Lines after the one containing "with Bader's analysis" are to be omitted; print exactly each line from the start of the records up to and including it.

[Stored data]
______

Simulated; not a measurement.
{"formula": "Mg5InGa2", "space_group": "Imm2", "property": "Bader charges", "method": {"name": "r²SCAN, with Bader's analysis of the density", "program": "our DFT code", "known_error": "In our tests on over 100 crystals, our DFT code's and VASP's mean charges of an element differed by 0.01 e in the median, and by about 0.3 e at most, in perchlorates, where our DFT code's match a calculation with all the electrons."}, "notes": ["Sites are numbered by element in the order of the structure's list, and are given only where an element's atoms differ by 0.05 e or more.", "A Bader charge is not an oxidation state: in a salt it's usually smaller, and in an alloy it also counts how the atoms share the space.", "Our own script averages the atoms' charges, and gives any maximum of the density on a bond between two like atoms of a non-metal or metalloid to those atoms.", "Electrons between the atoms, as in an electride, count as an atom's unless the density has a maximum there."], "structure": {"cell": {"a": 6.166, "b": 8.216, "c": 6.482}, "sites": [["Mg", "2a", 0, 0, 0], ["Mg", "8e", 0.2449, 0.2739, 0.2249], ["In", "2a", 0, 0, 0.4553], ["Ga", "2b", 0, 0.5, 0.5104], ["Ga", "2b", 0, 0.5, 0.9314]], "relaxed_in": "r²SCAN", "starting_structure": "a calculated one from the Alexandria database"}, "values": {"mean_charges_e": {"Mg": 1.32, "In": -2.86, "Ga": -1.86}, "charges_of_unlike_sites_e": {"Mg1": 1.0, "Mg2": 1.39, "Ga1": -2.35, "Ga2": -1.37}, "mean_basin_volumes_Å3": {"Mg": 8.9, "In": 47.9, "Ga": 35.9}}, "ground_state": {"method": "r²SCAN", "program": "our DFT code", "energy_above_hull_meV_per_atom": 66, "magnetic_order": "none"}, "run_times": {"this_property": ["Our DFT code, r²SCAN single point with Bader charges (8 atoms, 8×8×8 k-mesh): 42 s on 4 vCPUs (AMD EPYC)."]}}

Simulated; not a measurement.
{"formula": "Nb5Ga3", "space_group": "I4/mcm", "property": "surface energy and work function", "of": {"face": "(1 0 0)", "termination": "Nb, with Ga at 1.18 Å beneath it as cut"}, "method": {"name": "r²SCAN on a slab", "program": "dft", "known_error": "In our r²SCAN tests, work functions were 0.2 eV too low on average and up to 0.7 (37 faces of 16 crystals), and five elements' mean surface energies within 21% of measurement; compounds' are untested."}, "notes": ["The surface stress is rough: in our test on one face of a metal, it went from 0.8 to 1.9 N/m with the mesh and the thickness.", "The cut isn't flat, but goes round some atoms.", "The cut breaks 30.7 Nb–Ga (2.72 to 2.73 Å) and 30.7 Nb–Nb (3.29 to 3.41 Å) bonds per nm², for the two new faces together.", "The slab is bare and stoichiometric. A learned potential (PET-OMat) chose its cut and starting positions, from which r²SCAN relaxed it. A reconstruction may have been missed, and no other thickness was tried."], "structure": {"cell": {"a": 10.318, "c": 5.053}, "sites": [["Nb", "4b", 0, 0.5, 0.25], ["Nb", "16k", 0.0759, 0.2207, 0], ["Ga", "4a", 0, 0, 0.25], ["Ga", "8h", 0.1652, 0.6652, 0]], "relaxed_in": "r²SCAN", "starting_structure": "a calculated one from the Materials Project", "slab": {"atoms": 32, "thickness_A": 10.3, "surface_cell": {"a": 5.05, "b": 10.32, "gamma": 90.0}}}, "values": {"surface_energy_J_per_m2": 2.49, "work_function_eV": 3.53, "tensile_surface_stress_averaged_over_directions_N_per_m": 1.9, "outer_atoms_move_out_from_slab_middle_A": {"Nb": -0.32}}, "ground_state": {"method": "r²SCAN", "program": "dft", "energy_above_hull_meV_per_atom": 10, "magnetic_order": "none"}, "run_times": {"this_property": ["The learned potential PET-OMat, first guess at the structure, which DFT may not use (16 atoms): 8 s on 4 vCPUs (AMD EPYC).", "The learned potential PET-OMat, screening and relaxations of candidate slabs, 3 runs (at most 112 atoms): from 55 s (1 face) to 4.4 min (12 faces) on 16 vCPUs (AMD EPYC), summing to 6.3 min.", "r²SCAN relaxation in a fixed cell (48 atoms, 25 k-points, cell with vacuum, 7 steps): 78 s on 16 vCPUs (AMD EPYC).", "r²SCAN single point (48 atoms, 49 k-points, cell with vacuum): 87 s on 16 vCPUs (AMD EPYC).", "r²SCAN single point (16 atoms, 735 k-points): 69 s on 4 vCPUs (AMD EPYC).", "r²SCAN relaxation in a fixed cell, 3 runs (cell with vacuum): from 39 s (32 atoms, 32 k-points, 5 steps) to 80 s (64 atoms, 24 k-points, 6 steps) on 16 vCPUs (Intel Xeon), summing to 3.1 min.", "r²SCAN single point, 6 runs: from 38 s (32 atoms, 66 k-points, cell with vacuum) to 91 s (16 atoms, 858 k-points) on 16 vCPUs (Intel Xeon), summing to 6.7 min.", "Together these used 5.1 vCPU-hours.", "These runs were for 4 cuts of its faces together."]}}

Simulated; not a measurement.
{"formula": "BaMn2V2O8", "space_group": "I4_1/acd", "property": "refractive index and optical absorption", "method": {"name": "r²SCAN+U by independent particles, moved to HSE06's gap, without excitons, local fields, phonons or spin–orbit coupling", "program": "dft", "known_error": "We have no test on magnets, and in our tests on 54 other crystals with direct gaps over 1.2 eV, it missed the refractive index measured below the gap by 3% on average."}, "notes": ["In a magnet one shift for all transitions is crude, and those within an ion's own shell, which colour many such crystals, are missing.", "The onsets share the error of HSE06's gap. In our tests on 44 magnetic insulators of 3d metals, HSE06 missed the measured gap, mostly an edge of absorption, by 0.7 eV on average, and was usually too wide.", "Coordinates of k are in the reciprocal axes of the conventional cell.", "The remaining notes are on the crystal's structure and ground state.", "In our tests on oxides of divalent Mn or Ni, the gap in r²SCAN with a U was mostly too narrow, by up to 1.8 eV.", "r²SCAN+U can choose the wrong magnetic order, or give one to a crystal that really has none."], "structure": {"origin_choice": 2, "cell": {"a": 12.613, "c": 8.651}, "sites": [["Ba", "8a", 0, 0.25, 0.375], ["Mn", "16f", 0.1688, 0.4188, 0.125], ["V", "16e", 0.0788, 0, 0.25], ["O", "32g", 0.0015, 0.0879, 0.657], ["O", "32g", 0.1554, 0.0722, 0.3796]], "relaxed_in": "r²SCAN+U (U = 1.7 eV on Mn and 1 eV on V)", "starting_structure": "a measured one from the Crystallography Open Database"}, "values": {"refractive_index_at_long_wavelengths": 2.13, "electronic_permittivity": 4.53, "refractive_index_at_589_nm": 2.22, "refractive_index_at_589_nm_by_polarisation": {"across c": 2.23, "along c": 2.2}, "birefringence_at_long_wavelengths": 0.033, "birefringence_at_589_nm": 0.034, "abbe_number": 15, "onset_of_direct_absorption_at_1_per_μm_eV": 3.54, "onset_above_band_gap_eV": 0.05, "onset_of_direct_absorption_at_10_per_μm_eV": 3.66, "direct_absorption_at_589_nm_per_μm": 0, "efficiency_of_an_ideal_solar_cell_0.5_μm_thick_by_direct_absorption_percent": 1.1}, "ground_state": {"method": "r²SCAN+U", "program": "dft", "energy_above_hull_meV_per_atom": 0, "magnetic_order": "antiferromagnetic"}, "notes_on_the_results": {"notes": ["Every transition is moved up by 1.01 eV, which makes the least direct gap 3.54 eV, as in HSE06. The band gap in HSE06 is 3.49 eV, and without phonons nothing is absorbed between the two.", "The transition across r²SCAN+U's least direct gap, at a point near k = (0, 0, 0.65), is weak: its Kane energy 2|p|²/m is 0.08 eV, as a mean over polarisations (0.00 across c and 0.24 along c). The first transition at that point whose mean Kane energy is 1 eV or more lies 1.51 eV higher.", "The polarisations' onsets lie close together: their spread, from where one reaches 1 per μm to where all do, is 0.01 eV.", "Up to 11 eV, the mean ε₂, smoothed, has 5 peaks, of which the lowest in energy and the most prominent are 4.8 at 4.0 eV, 5.2 at 5.3 eV, 5.4 at 8.4 eV and 4.3 at 9.7 eV."]}, "run_times": {"this_property": ["HSE06 single point with band energies (52 atoms, 2×2×2 k-mesh, bands at 3 k-points, spin-polarised): 2.4 min on 32 vCPUs (AMD EPYC).", "r²SCAN+U single point with independent-particle optics, 2 runs (52 atoms, 81 k-points, spin-polarised): 4.8 min (1 k-point for the optics, 180 empty bands) and 68 min (250 empty bands) on 16 vCPUs (AMD EPYC).", "Together these used 21 vCPU-hours."]}}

______

◆ **ANSWER SECTION**:
Simulated; not a measurement.
{"formula": "Mg5InGa2", "space_group": "Imm2", "property": "Bader charges", "method": {"name": "r²SCAN, with Bader's analysis of the density", "program": "our DFT code", "known_error": "In our tests on over 100 crystals, our DFT code's and VASP's mean charges of an element differed by 0.01 e in the median, and by about 0.3 e at most, in perchlorates, where our DFT code's match a calculation with all the electrons."}, "notes": ["Sites are numbered by element in the order of the structure's list, and are given only where an element's atoms differ by 0.05 e or more.", "A Bader charge is not an oxidation state: in a salt it's usually smaller, and in an alloy it also counts how the atoms share the space.", "Our own script averages the atoms' charges, and gives any maximum of the density on a bond between two like atoms of a non-metal or metalloid to those atoms.", "Electrons between the atoms, as in an electride, count as an atom's unless the density has a maximum there."], "structure": {"cell": {"a": 6.166, "b": 8.216, "c": 6.482}, "sites": [["Mg", "2a", 0, 0, 0], ["Mg", "8e", 0.2449, 0.2739, 0.2249], ["In", "2a", 0, 0, 0.4553], ["Ga", "2b", 0, 0.5, 0.5104], ["Ga", "2b", 0, 0.5, 0.9314]], "relaxed_in": "r²SCAN", "starting_structure": "a calculated one from the Alexandria database"}, "values": {"mean_charges_e": {"Mg": 1.32, "In": -2.86, "Ga": -1.86}, "charges_of_unlike_sites_e": {"Mg1": 1.0, "Mg2": 1.39, "Ga1": -2.35, "Ga2": -1.37}, "mean_basin_volumes_Å3": {"Mg": 8.9, "In": 47.9, "Ga": 35.9}}, "ground_state": {"method": "r²SCAN", "program": "our DFT code", "energy_above_hull_meV_per_atom": 66, "magnetic_order": "none"}, "run_times": {"this_property": ["Our DFT code, r²SCAN single point with Bader charges (8 atoms, 8×8×8 k-mesh): 42 s on 4 vCPUs (AMD EPYC)."]}}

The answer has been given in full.